What is required: Below are the entries. Transcribe exactly the lines from the one with "With HSEsol, we" through the one with "Experimentally, LaNi2P2 (I4/mmm)", ends included, and leave out all others.

Supplied material: Begin

First-principles data

Experiment gives SrSe (Fm-3m) a band gap of 3.81 eV (NaCl structure, 2 K, indirect, X-Gamma). With DFT-r2SCAN, we obtain for NaCl-type strontium selenide a calculated band gap of 2.65 eV.
With DFT-r2SCAN, we obtain for hexagonal Zr₂VC (space group P-6m2, No. 187) an energy of formation of -0.33 eV per atom.
Calculations on orthorhombic TaNi₃ (space group Fmmm, No. 69) with SCAN yield a density of states within about 0.4 eV of the Fermi level of 0.425 states/eV per atom.
Calculations on rhombohedral Sc₃C (space group R-3m, No. 166) with DFT-PBEsol yield a bulk modulus of 72 GPa.
With DFT-HSE06, we obtain for orthorhombic Ba₂Cl₅ (space group Ibam, No. 72) an energy of formation of -2.24 eV per atom.
Calculations on As5P3 (space group P3m1) with HSE06+D3(BJ) yield a bulk modulus of 34 GPa.
With HSE06+BSE, we obtain for tetragonal RbScO₂ (space group P4/nmm, No. 129) a binding energy of the lowest direct exciton of 1.103 eV, an energy of the lowest bright exciton of 4.032 eV and a refractive index at 589 nm with excitons of 1.885.
With HSEsol, we obtain for PbCdSnTe3 (space group Imm2) a density of states within about 0.2 eV of the Fermi level of 0.074 states/eV per atom.
Calculations on Cd3HgSSe3 (space group Pm) with PET-MAD-S 1.6 (machine-learned potential) yield an energy of formation of -0.64 eV per atom.
Experimentally, LaNi2P2 (I4/mmm) at ambient pressure has a = 4.007, c = 9.632 Å (diffraction). With DFT-r2SCAN, we obtain for tetragonal LaNi₂P₂ (space group I4/mmm, No. 139) (under an applied pressure of 6 GPa) a lattice constant a of 3.953 Å, a lattice constant c of 9.442 Å, a density of 7.165 g/cm³, a mean distance to the nearest neighbour of 2.431 Å and a mean distance from the Ni site to its 4 nearest neighbours of 2.274 Å.
Calculations on rhombohedral ZnRhF₆ (space group R-3, No. 148) (ε_biax = +2.4% in the (0001) plane) with DFT-HSE06 yield a calculated band gap of 2.17 eV.
Calculations on cubic MgTa₃C (space group Pm-3m, No. 221) with TM yield a volume of 15.9 Å³ per atom.
With OFR2, we obtain for ZrAl3-type Pd₃In (space group I4/mmm, No. 139) (ε_biax = -1% in the (100) plane) an energy relative to the unstrained cell of 1.985 meV/atom and a mean in-plane stress, positive in tension of -2.089 GPa.
Calculations on orthorhombic Sn₂GePb₅ (space group Cmm2, No. 35) (ε_biax = +3% in the (001) plane) with AM05 yield a density of states within about 0.2 eV of the Fermi level of 0.239 states/eV per atom, an energy relative to the unstrained cell of 7.453 meV/atom and a mean in-plane stress, positive in tension of 1.063 GPa.
With LDA+SOC, we obtain for cubic NaK₃ZrSe₄ (space group P-43m, No. 215) (remark: doubtful) a hole mass (harmonic mean over directions) of 5.731 m_e.
Calculations on TaNbCSe2 (space group P3m1) with r2SCAN+D3(BJ) yield an energy of formation of -0.93 eV per atom.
When triclinic ordered TaAs1.25P0.75 in P1, no. 1 is calculated with r²SCAN, the calculated density is 9.571 g/cm3, the mean distance to the closest neighbouring atom is 2.525 Å, the lattice parameter a is 4.896 Å, the b lattice parameter is 6.748 Å, the unit-cell edge length c is 6.918 Å and the avg. NN distance (P) is 2.431 Å.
Computed values

| Compound | Space group | Theory | Calculated minimum direct energy gap [eV] | experiment |
|---|---|---|---|---|
| CuCNS | P6$_3$mc | DFT-r2SCAN | 2.665 | CuCNS (rhombohedral beta-CuCNS, R3m): smallest direct gap 3.84 eV (film, UV-vis absorption) |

Computed values

formula  space group  method  mixing energy relative to NiSn2 and NiGe2 in the Fm-3m structure [meV atom⁻¹]
NiSnGe  F-43m  RPA@r2SCAN  21.96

Supplied material: End

Response:
With HSEsol, we obtain for PbCdSnTe3 (space group Imm2) a density of states within about 0.2 eV of the Fermi level of 0.074 states/eV per atom.
Calculations on Cd3HgSSe3 (space group Pm) with PET-MAD-S 1.6 (machine-learned potential) yield an energy of formation of -0.64 eV per atom.
Experimentally, LaNi2P2 (I4/mmm) at ambient pressure has a = 4.007, c = 9.632 Å (diffraction). With DFT-r2SCAN, we obtain for tetragonal LaNi₂P₂ (space group I4/mmm, No. 139) (under an applied pressure of 6 GPa) a lattice constant a of 3.953 Å, a lattice constant c of 9.442 Å, a density of 7.165 g/cm³, a mean distance to the nearest neighbour of 2.431 Å and a mean distance from the Ni site to its 4 nearest neighbours of 2.274 Å.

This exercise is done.